Around this time I met a really nice guy at school named Tom and he turned me on to rock music. Up to this time I had only listened to pop or Top 40 music but he introduced me to a rock band called KISS, my second true love, right behind drugs and alcohol! I was mesmerized by the secrecy of their makeup and I had never heard music like this before. I started buying Kiss posters and after years, my room was filled with them, the posters covered every square inch of my room, even covering the ceiling! I also met two other girls at school, Kris and Dorene, who also loved KISS. After that, the three of us were always together. I liked the guitar player Ace Frehley the best!
This was still during the time I was at Jefferson Davis Junior High School. I was smoking pot like crazy and loving every minute of it! I would still go to the cemetery right behind the school every morning. I was starting to get so high before school it was ridiculous. My homeroom teacher was also my social studies teacher, I think 3rd or 4th period, my lunch period. I would be so wasted when I went to homeroom (the first place we went at JD). I would frequently imagine the world turning at a high rate of speed, many times causing me to fall right out of my seat. I sat next to these two black girls and they could tell I was high as a kite by my eyes and they knew I was falling out of my seat because of it. I would explain to them this vision I had of the world turning and that was why I was landing on the ground and they would laugh hysterically! Of course, this caught the attention of the homeroom teacher, and I know that she knew I was high, but she never bothered with me.
At Jefferson Davis, I also met a girl named Betsy, who would become my very best friend for many years. Betsy was not in my homeroom class but she was in my social studies class; remember my homeroom teacher and social studies teacher were one and the same.

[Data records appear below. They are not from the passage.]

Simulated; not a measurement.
{"formula": "Sm2NiMnO6", "space_group": "P2_1/c", "property": "orbital make-up of the electronic states", "method": {"name": "r²SCAN+U (U = 2.4 eV on Ni and 1.7 eV on Mn), with Löwdin's projections of the states", "program": "our DFT code", "known_error": "In our tests on eleven compounds of Cr to Ni, VASP's U, which acts on other orbitals than our DFT code's, gave the d states 1 to 9 points more of the valence edge, in one made the lowest empty state another band's, and moved the d states' centre up by up to 0.4 eV and the anion's p down by up to 0.6 in the five where those were compared, while another choice of orbitals often changes a share by 10 to 60% of itself."}, "notes": ["Our DFT code projects the states on free atoms' orbitals, made orthogonal by Löwdin's method, and our own script averages over energy, so counts and shares are approximate.", "A shell's centre is the mean energy of the middle 80% of its filled states, over all its element's atoms, and its marks are the means around their 10% and 90% points. Its count includes its share of the bonds, so a formally empty shell has one too.", "What a shell has below the lowest energy that is counted, as in the 2s bands of N, O and F, is left out, so its count can be short.", "Energies are from the valence-band top, and states are counted down to −12 eV. A shell may have gaps between its marks, so its centre is a mean and needn't be a level. Weight in a distant band can pull a mark far out, and the centre too.", "The U lowers the filled states of the shell that it acts on and raises the empty ones, so these figures depend on its size.", "The shares of the highest filled and the lowest empty state are means over any states that are degenerate with them. Those within 0.3 eV can differ, since a flatter band nearby can outweigh that state.", "The rest of the states lies in shells that aren't named, such as most elements' outer s, or in no orbital, as between the atoms. Most metals' empty p shells aren't projected on, so their neighbours' counts and shares take in part of that weight.", "The d shell of Sm is wide enough to take in part of the neighbours' states, so its weight in the filled states can be too high.", "The remaining notes are on the crystal's structure and ground state.", "Sm is calculated as trivalent, with its 4f electrons held in the core, so their moment and levels are left out. Its PAW file is pslibrary's, regenerated with an added f projector that was set by agreement with VASP.", "Sm's empty 4f level may really lie below the conduction band, and narrow the gap.", "In our tests on oxides, the gap in r²SCAN with a U missed measured ones by 0.5 eV on average, and was about as often too wide as too narrow.", "r²SCAN+U can choose the wrong magnetic order, or give one to a crystal that really has none."], "values": {"filled_shells": {"Sm 5d": {"electrons_per_atom": 1.2, "centre_eV": -3.19, "lower_mark_eV": -5.3, "upper_mark_eV": -1.2}, "Ni 3d": {"electrons_per_atom": 8.2, "centre_eV": -2.83, "lower_mark_eV": -5.3, "upper_mark_eV": -0.8}, "Mn 3d": {"electrons_per_atom": 4.8, "centre_eV": -4.02, "lower_mark_eV": -5.7, "upper_mark_eV": -1.2}, "O 2p": {"electrons_per_atom": 5.0, "centre_eV": -2.66, "lower_mark_eV": -5.1, "upper_mark_eV": -0.8}}, "shares_within_0.3_eV_of_the_valence_band_top_percent": {"O 2p": 73, "Ni 3d": 20, "Mn 3d": 2, "Sm 5d": 2, "the rest": 3}, "shares_within_0.3_eV_of_the_conduction_band_bottom_percent": {"Mn 3d": 49, "O 2p": 36, "Sm 5d": 3, "Ni 3d": 1, "the rest": 10}, "shares_of_the_highest_filled_state_percent": {"O 2p": 74, "Ni 3d": 22, "Sm 5d": 1, "the rest": 3}, "shares_of_the_lowest_empty_state_percent": {"Mn 3d": 50, "O 2p": 33, "Sm 5d": 3, "Ni 3d": 1, "the rest": 13}, "other_spins_edge_below_the_valence_band_top_eV": 0.45, "other_spins_edge_above_the_conduction_band_bottom_eV": 0.9, "top_and_bottom_have_opposite_spins": false}, "structure": {"cell": {"a": 5.33, "b": 5.533, "c": 9.277, "beta": 124.92}, "sites": [["Sm", "4e", 0.2351, 0.0594, 0.7494], ["Ni", "2a", 0, 0, 0], ["Mn", "2d", 0.5, 0, 0.5], ["O", "4e", 0.1666, 0.1953, 0.4547], ["O", "4e", 0.259, 0.7141, 0.4519], ["O", "4e", 0.3474, 0.0236, 0.2584]], "relaxed_in": "r²SCAN+U (U = 2.4 eV on Ni and 1.7 eV on Mn)", "starting_structure": "a calculated one from the Materials Project"}, "ground_state": {"method": "r²SCAN+U", "program": "our DFT code", "energy_above_hull_meV_per_atom": 0, "magnetic_order_without_4f_moments": "ferromagnetic"}, "run_times": {"this_property": ["Our DFT code, r²SCAN+U single point with density of states (20 atoms, 100 k-points, 880-point k-mesh for the density of states, spin-polarised): 93 s on 16 vCPUs (AMD EPYC)."]}}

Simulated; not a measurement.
{"formula": "GeSi2As3", "space_group": "C2/m", "property": "electronic permittivity and Born charges", "method": {"name": "HSE06 perturbation theory, with the ions held, on the structure from r²SCAN+rVV10", "program": "dft", "known_error": "In our tests of HSE06 on 19 crystals without moments, the electronic permittivity was typically 2% from the measured one, and at worst 35% too low."}, "notes": ["The indices and the reflectance, at normal incidence, hold well below the gap and above the vibrations, and the polarisability is by Clausius and Mossotti's relation. A single permittivity is a mean over directions, and the single index and the reflectance follow from the mean electronic permittivity. The principal indices are listed lowest first, and the birefringence is their spread.", "Tensors have x along a and y in the plane of a and b, and a Born tensor is that of the atom at its site's listed position, with a row for each direction of the field. An element's sites are numbered in the structure's order.", "The structure's stability wasn't tested in HSE06."], "caution": "Some of these results are doubtful; see the notes after them.", "values": {"electronic_permittivity": 10.1, "refractive_index": 3.17, "principal_refractive_indices": [2.88, 3.269, 3.353], "birefringence": 0.473, "reflectance_below_the_gap": 0.271, "electronic_polarisability_Å3_per_formula_unit": 24.9, "electronic_permittivity_tensor": [[8.82, 0, 0.99], [0, 11.2, 0], [0.99, 0, 10.2]], "born_charges_e": [{"site": "Ge", "mean": 1.08, "tensor": [[0.63, 0, 0.59], [0, 1.35, 0], [0.71, 0, 1.27]]}, {"site": "Si1", "mean": 0.93, "tensor": [[0.56, 0, 0.73], [0, 1.5, 0], [0.48, 0, 0.72]]}, {"site": "Si2", "mean": 0.91, "tensor": [[0.02, 0, 0.21], [0, 1.45, 0], [0.36, 0, 1.25]]}, {"site": "As1", "mean": -1.02, "tensor": [[-0.27, 0, -0.24], [0, -1.6, 0], [-0.25, 0, -1.2]]}, {"site": "As2", "mean": -0.79, "tensor": [[-0.17, 0, -0.66], [0, -1.38, 0], [-0.62, 0, -0.82]]}, {"site": "As3", "mean": -1.1, "tensor": [[-0.77, 0, -0.64], [0, -1.32, 0], [-0.67, 0, -1.22]]}]}, "structure": {"cell": {"a": 16.132, "b": 3.707, "c": 9.63, "beta": 105.05}, "sites": [["Ge", "4i", 0.0682, 0, 0.0923], ["Si", "4i", 0.262, 0, 0.7066], ["Si", "4i", 0.3683, 0, 0.582], ["As", "4i", 0.0388, 0, 0.3325], ["As", "4i", 0.3344, 0, 0.3269], ["As", "4i", 0.3426, 0, 0.9507]], "relaxed_in": "r²SCAN+rVV10", "starting_structure": "a calculated one from the Open Quantum Materials Database"}, "ground_state": {"method": "r²SCAN+rVV10", "program": "dft", "energy_above_hull_meV_per_atom": 0, "magnetic_order": "none"}, "notes_on_the_results": {"notes": ["Those differ slightly, which adds to the error of any difference between the runs, and can by itself fail a check.", "The field's first k-mesh was too coarse, so HSE06's response is from a finer one.", "Light that passes straight through the layers has indices of 3.267 and 3.353, which differ by 0.086.", "Where the gap without exact exchange is narrow or closed, as it is here, HSE06's electronic permittivity can be far off.", "The remaining notes are on the crystal's structure and ground state.", "At its size, the gap in r²SCAN+rVV10 is typically 20 to 40% too narrow, by our tests, and can be under half the real one."]}, "run_times": {"this_property": ["HSE06 single point (12 atoms, 36 k-points): 24 s on 16 vCPUs (Intel Xeon).", "HSE06 DFPT permittivity and Born charges with their ground state (12 atoms, 36 k-points): 13 min on 32 vCPUs (Intel Xeon).", "r²SCAN DFPT permittivity and Born charges with their ground state (12 atoms, 36 k-points): 73 s on 16 vCPUs (AMD EPYC).", "r²SCAN DFPT permittivity and Born charges with their ground state (12 atoms, 96 k-points, further k-points of its own for the field's response): 91 s on 16 vCPUs (AMD EPYC).", "HSE06 DFPT permittivity and Born charges with their ground state (12 atoms, 144 k-points, further k-points of its own for the field's response): 9.3 min on 32 vCPUs (Intel Xeon).", "Together these used 13 vCPU-hours."]}}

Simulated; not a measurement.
{"formula": "Zn2In2Se5", "space_group": "R3m", "property": "refractive index and optical absorption", "method": {"name": "r²SCAN+rVV10 by independent particles, moved to HSE06's gap, without excitons, local fields, phonons or spin–orbit coupling", "program": "dft"}, "caution": "Some of these results are doubtful; see the notes after them.", "structure": {"cell": {"a": 4.03, "c": 48.187}, "sites": [["Zn", "3a", 0, 0, 0], ["Zn", "3a", 0, 0, 0.1702], ["In", "3a", 0, 0, 0.406], ["In", "3a", 0, 0, 0.5856], ["Se", "3a", 0, 0, 0.0967], ["Se", "3a", 0, 0, 0.2236], ["Se", "3a", 0, 0, 0.3519], ["Se", "3a", 0, 0, 0.4888], ["Se", "3a", 0, 0, 0.9512]], "relaxed_in": "r²SCAN+rVV10", "starting_structure": "a calculated one from the Alexandria database"}, "values": {"refractive_index_at_589_nm": null, "onset_of_direct_absorption_at_1_per_μm_eV": null}, "ground_state": {"method": "r²SCAN+rVV10", "program": "dft", "energy_above_hull_meV_per_atom": 72, "magnetic_order": "none"}, "notes_on_the_results": {"notes": ["The unshifted direct gap is under 0.15 eV. The dipoles grow as one over that gap, and a shift doesn't shrink them, so the absorption near the edge can be far too high. So none of the figures in these notes is given as a value.", "Optical spectrum by independent particles, in the DFT code with r²SCAN+rVV10, without excitons, local fields, phonons or spin–orbit coupling. Every transition is moved up by 0.39 eV, which makes the least direct gap 0.54 eV, as in HSE06. That is also its band gap.", "The transition across r²SCAN+rVV10's least direct gap, at Γ, is allowed: its Kane energy 2|p|²/m is 1.57 eV, as a mean over polarisations (2.4 across c and 0.00 along c). That is summed over the 2 transitions within about 0.03 eV of the lowest.", "Averaged over polarisations, absorption reaches 1 per μm (10⁴ cm⁻¹) at 0.56 eV, which is 0.02 eV above the band gap of 0.54 eV, and 10 per μm at 1.99 eV. At 589 nm (2.10 eV) it is 15 per μm.", "Some polarisation reaches 1 per μm at 0.55 eV, and at 1.32 eV all of them do, a spread of 0.77 eV. By axis, it is first reached at 0.55 eV across c and 1.32 eV along c. In between, the strongest absorption falls back to 1.9 per μm, at 1.31 eV.", "Up to 8 eV, the mean ε₂, smoothed by 0.1 eV, has peaks of 1.3 at 0.7 eV, 5.0 at 2.2 eV, 9.8 at 4.6 eV and 10 at 6.4 eV.", "With the ions held, the mean permittivity is 8.69 in the static limit, for a long-wave index of 2.95 and a birefringence of 0.174. At 589 nm the mean refractive index is 3.32 (3.29 across c and 3.43 along c), with a birefringence of 0.145. That photon's energy lies above the direct gap, so the index there is the real part of a complex one, and can change fast with the wavelength. The mean index doesn't rise from 656 nm to 486, where it is 3.23 and 3.01, so it has no Abbe number.", "Sunlight (AM1.5G) offers 65.3 mA/cm² above the band gap of 0.54 eV, of which a film 500 nm thick on a mirror, with no reflection at its front, absorbs 58.1. With only the radiative loss of a perfect absorber with that gap, the film's efficiency would be 14.7%.", "The shift exceeds the gap that it corrects, so the strength of the absorption near the edge is uncertain. Local fields would lower the index and the absorption most for light polarised perpendicular to its layers.", "The remaining notes are on the crystal's structure and ground state.", "In r²SCAN+rVV10, a gap as narrow as this crystal's is often half the real one, or less."], "on_the_method": {"known_error": "Our tests don't cover a spectrum that fails its checks."}}, "run_times": {"this_property": ["HSE06 single point with band energies, 2 runs (9 atoms, 100 k-points): 28 s (bands at 1 k-point) and 55 s (bands at 3 k-points) on 16 vCPUs (AMD EPYC).", "r²SCAN+rVV10 single point with independent-particle optics (9 atoms, 169 k-points, 107 bands, k·p interpolation between the k-points): 47 s on 4 vCPUs (AMD EPYC).", "r²SCAN+rVV10 single point with independent-particle optics (9 atoms, 169 k-points, 1 k-point for the optics, 12 empty bands): 50 s on 4 vCPUs (AMD EPYC).", "Together these used 29 vCPU-minutes."]}}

Betsy and I managed to get into our share of trouble, being sent to the office and getting paddled; back in those days they still meted out physical punishment, a treat I truly think should be brought back to schools now-I think it would solve a lot of problems and save much heartache for parents who do not punish their own children when they should, the Bible says, “spare the rod and spoil the child”, but of course, this is for another Dr. Phil episode as I like to say!
As we were walking to lunch, Betsy and I would love to pound on the windows of classrooms we were passing by and then duck. On more than one occasion this got us sent to the principle’s office. I also remember one time our teacher had invited in a special guest speaker. Please don’t ask who it was or what the topic was about-I didn’t care then and I certainly don’t now. At this time I was starting to develop quite the sense of humor, as many hurting people do, I guess to hide the pain. While this man was trying to speak Betsy and I were talking and laughing, disturbing the class and this man’s discussion. Our teacher came up behind us, teeth clenched and said something to the effect that if she could grab us up by our shirt collars without causing a disturbance she would do so and told us to shut up. Now, when we were sent to the office for the window knocking, we were always sent by the teacher of that classroom, not our teacher, but for all the aggravation I would cause in her homeroom and social studies class, she never sent me to the office or really did much of anything, it truly was a mystery to me.
It stayed a mystery for many years when after I had already graduated high school and my dad said to me, “Hey do you remember Miss. So and So from junior high?” He was talking about THAT PARTICULAR teacher! He said, “yeah I met her at Reggie’s and dated her for a while; she told me she had you in her class.”!!! Mystery solved! No wonder I never got in any trouble-she didn’t want to get her boyfriends daughter in trouble! Yep, this is a LOL moment people!! With all due respect she always reminded me of Miss Piggy, literally, she looked like Miss Piggy to me! I don’t think they dated very long, but I found out that my mom knew about her, but in her true denial form she said that my dad just dated the teacher to make her jealous. It could be true, who knows.
This behavior, The Chase, went on for several years between my parents. Now there was no physical violence in the home but a new situation emerged-underage children being left alone at home!